The suggestion of the respondent that district No. 6 has some standing under the provisions of section 1926, Code Civ. Proc., is without merit. That section merely gives certain designated officers, among them trustees of school districts, authority to maintain certain actions; and section 1928 provides:

“The last two sections do not apply to a case where it is specially prescribed by law, that an action may be maintained, by or against the body, represented by an officer designated in those sections; but, in such a case, the prosecution or defense of the action, as the case may be, must be conducted by the persons then in office, who represent that body.”

There is no authority in section 1926 for an action by a board of education to protect the rights of taxpayers or creditors of a particular territory involved in a municipal corporation.

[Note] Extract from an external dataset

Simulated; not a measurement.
{"material": "amorphous Hf₆₄Lu₃₆ oxynitride with 50% N", "nominal_atomic_percent": {"Hf": 26.06, "Lu": 14.66, "N": 29.64, "O": 29.64}, "how_its_cells_were_made": "The learned potential PET-MAD-S 1.6 cooled 6 melts of about 100 atoms (starting temperature 4400 to 4500 K) at 98 to 290 K/ps, with its pressure corrected to DFT's, to 45% of their starting temperature, and then to 300 K in a few ps. VASP, in r²SCAN+rVV10 without spin, then relaxed each glass's atoms and volume at 0 K. Springs kept the hot anions from pairing. So fast a quench leaves more disorder than a real glass has, and the composition may really crystallise or unmix.", "cell": "Number 6 of 6. One cell's values scatter about the glass's.", "atoms_in_the_cell": {"Hf": 27, "Lu": 14, "N": 30, "O": 30}, "structure": {"method": "A learned potential's quench, last relaxed in r²SCAN+rVV10 by our DFT code.", "cubic_cell_side_angstrom": 11.049, "positions_angstrom": {"Hf": [[5.3, 7.52, 7.82], [2.41, 1.33, 9.3], [11.02, 0.46, 7.24], [7.69, 7.56, 9.96], [8.05, 2.66, 6.34], [7.88, 0.62, 8.79], [3.33, 0.19, 1.34], [2.71, 5.67, 6.96], [2.31, 2.43, 6.31], [1.58, 2.76, 1.03], [6.69, 0.18, 1.1], [2.16, 9.12, 7.3], [3.78, 3.62, 4.1], [7.46, 6.07, 1.78], [10.93, 8.35, 4.96], [5.2, 3.37, 7.74], [5.57, 0.55, 4.05], [1.83, 6.19, 10.09], [9.78, 1.24, 0.29], [10.96, 7.2, 7.71], [3.27, 7.72, 4.67], [2.27, 0.16, 4.2], [5.0, 5.85, 10.31], [4.07, 9.48, 10.03], [7.02, 8.68, 3.95], [10.4, 5.15, 0.82], [9.48, 10.58, 2.86]], "Lu": [[5.78, 5.81, 4.99], [0.03, 2.51, 3.91], [7.79, 2.88, 3.14], [4.93, 3.16, 0.94], [2.11, 5.74, 2.25], [5.14, 0.01, 7.42], [8.39, 9.07, 6.93], [9.64, 5.53, 4.19], [4.62, 8.21, 1.67], [0.4, 9.93, 10.08], [8.17, 5.8, 7.31], [0.83, 8.63, 1.77], [7.66, 4.08, 10.13], [10.98, 3.66, 9.03]], "N": [[10.12, 10.17, 1.0], [8.66, 6.22, 0.12], [1.18, 4.38, 10.79], [0.87, 1.04, 5.45], [5.07, 10.17, 0.67], [3.81, 4.05, 6.26], [1.63, 10.74, 8.42], [0.6, 6.82, 0.62], [9.25, 3.47, 4.86], [1.83, 1.23, 2.51], [6.54, 1.83, 7.72], [7.0, 9.92, 8.4], [1.06, 2.26, 7.92], [3.67, 6.01, 8.73], [4.27, 6.85, 6.24], [6.22, 4.89, 0.79], [9.08, 7.6, 8.48], [4.09, 9.14, 7.94], [7.71, 1.37, 10.73], [2.36, 9.7, 0.32], [6.79, 6.0, 8.98], [3.82, 1.48, 4.88], [1.52, 7.34, 6.08], [5.44, 7.86, 10.24], [10.81, 9.38, 6.82], [7.36, 10.41, 2.87], [0.73, 1.43, 10.72], [0.87, 5.48, 8.23], [5.73, 1.59, 2.17], [9.51, 1.51, 2.42]], "O": [[6.99, 1.79, 4.82], [8.88, 4.69, 2.33], [3.94, 10.39, 3.1], [1.27, 8.09, 9.02], [8.96, 9.04, 4.61], [3.76, 1.9, 7.73], [5.15, 7.79, 3.83], [6.77, 7.95, 1.87], [6.68, 4.37, 6.49], [9.03, 0.96, 6.95], [0.36, 9.82, 3.63], [1.68, 3.64, 4.78], [5.31, 3.69, 9.73], [0.43, 4.11, 2.33], [3.3, 1.95, 0.16], [9.88, 0.2, 9.28], [3.22, 3.8, 2.08], [2.62, 7.88, 2.72], [6.1, 10.06, 5.31], [3.45, 6.32, 0.56], [4.27, 0.29, 9.43], [3.38, 5.69, 4.01], [9.8, 6.71, 6.0], [8.88, 3.86, 8.14], [6.93, 7.45, 6.4], [7.66, 6.49, 3.92], [5.7, 4.09, 3.68], [9.63, 3.44, 10.87], [2.78, 9.6, 5.41], [0.02, 6.98, 3.41]]}}, "density": {"method": "The volume that VASP's r²SCAN+rVV10 gave after the learned potential's quench.", "known_error": "It was 4% from the measured density (root mean square) in 45 oxide glasses and dense films.", "g_per_cm3": 10.1}, "thermal_conductivity": {"method": "Calculated by the harmonic theory of Allen and Feldman, in r²SCAN+rVV10 without spin, by our plane-wave PAW DFT code. That relaxed the cell's atoms again at its volume, to 0.003 eV/Å, and found its force constants by perturbation theory, at 500 eV and Γ. They were interpolated to 4×4×4 wavevectors, with the long-ranged forces of the Born charges. A mode's diffusivity sums its couplings to the others by the heat flux, and we gave that sum's delta function a Gaussian's standard deviation of 1 meV, which is four spacings of the lower half of the modes. The modes have Bose–Einstein statistics, and the structure is frozen at every temperature. Anharmonicity, the long free paths of sound waves, any electrons' heat and a film's interfaces are left out.", "known_error": "It usually reads low, and it failed its check on films. For about 55 bulk oxide glasses at room temperature, it gave a median 0.8 of the measured value, and 0.65 to 1.1 for eight in ten. About a quarter of those were measured as diffusivities, which we multiplied by our own heat capacities. For 19 oxide and nitride films the median was 0.8 too, but that range was 0.5 to 1.6, and it predicted the changes between one laboratory's films no better than assuming none. In–Zn and In–Ga–Zn oxides read 0.45 to 0.75, and no oxide of Hf or Zr could be checked. Other temperatures are nearly unchecked, and the cold values can be much lower still, as Si₃N₄'s was at 100 K.", "at_300_k_w_per_m_k": 0.784, "along_x_y_and_z_at_300_k_w_per_m_k": [0.769, 0.736, 0.847], "by_temperature_w_per_m_k": {"100 K": 0.401, "150 K": 0.54, "200 K": 0.648, "250 K": 0.727, "300 K": 0.784, "400 K": 0.855, "500 K": 0.895, "600 K": 0.918}}, "dielectric_response": {"method": "Perturbation theory in r²SCAN+rVV10 by our DFT code, on a shifted 2×2×2 mesh, with the ions' part from the harmonic modes at Γ. One soft mode can dominate that part in a cell.", "known_error": "These weren't themselves checked against measurements. In 356 oxide cells both constants were a median 2% above those of a method in VASP, whose static constant erred by about 25% against measured oxides. That one was 1.6 to 1.8 times too high for five of nine films with much La or Zr, and only 0.4 to 0.6 of the four highest measured constants, those of Nb₂O₅, SrTa₂O₆, LaLuO₃ and a bismuth borate.", "electronic_dielectric_constant": 5.85, "static_dielectric_constant": 23.8, "mean_born_charges_e": {"Hf": 4.71, "Lu": 3.77, "N": -3.27, "O": -2.72}}, "notes_on_the_results": {"remarks": ["1 of the 6 melts showed Bragg peaks at first, and ended amorphous only when cooled again, faster."]}, "run_times": ["r²SCAN+rVV10 relaxation, perturbation theory with a field and Allen–Feldman sums in our DFT code (101 atoms): 1,170 s on 16 vCPUs (AMD EPYC)."]}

Equally untenable is the suggestion that district No. 6 is denied any of the rights or privileges guarantied by the first section of article 1 of the state constitution. That majestic declaration in behalf of individual rights provides that “no member of this state shall be disfranchised or deprived of any of the rights or privileges secured to any citizen thereof, unless by the law of the land or the judgment of his peers.” We have already shown that the right or privilege of maintaining an action in the courts of this state depended upon having a real interest in the controversy, and that the plaintiff in this action had no such interest. It is difficult, therefore, to understand what right of the plaintiff will be denied by sustaining the demurrer of the defendant to the complaint. It has no real interest in any question proposed to be litigated; ,it has all of its corporate rights intact, though it was within the power of the legislature to abridge or abolish them utterly; and it appears in this litigation as a mere volunteer, to raise questions which are not open to any person or *527corporation other than a taxpayer or a creditor of the district, if at all.

The interlocutory judgment appealed from should be reversed, and the demurrer of the defendant sustained.

Interlocutory judgment reversed, and demurrer sustained, with costs. All concur.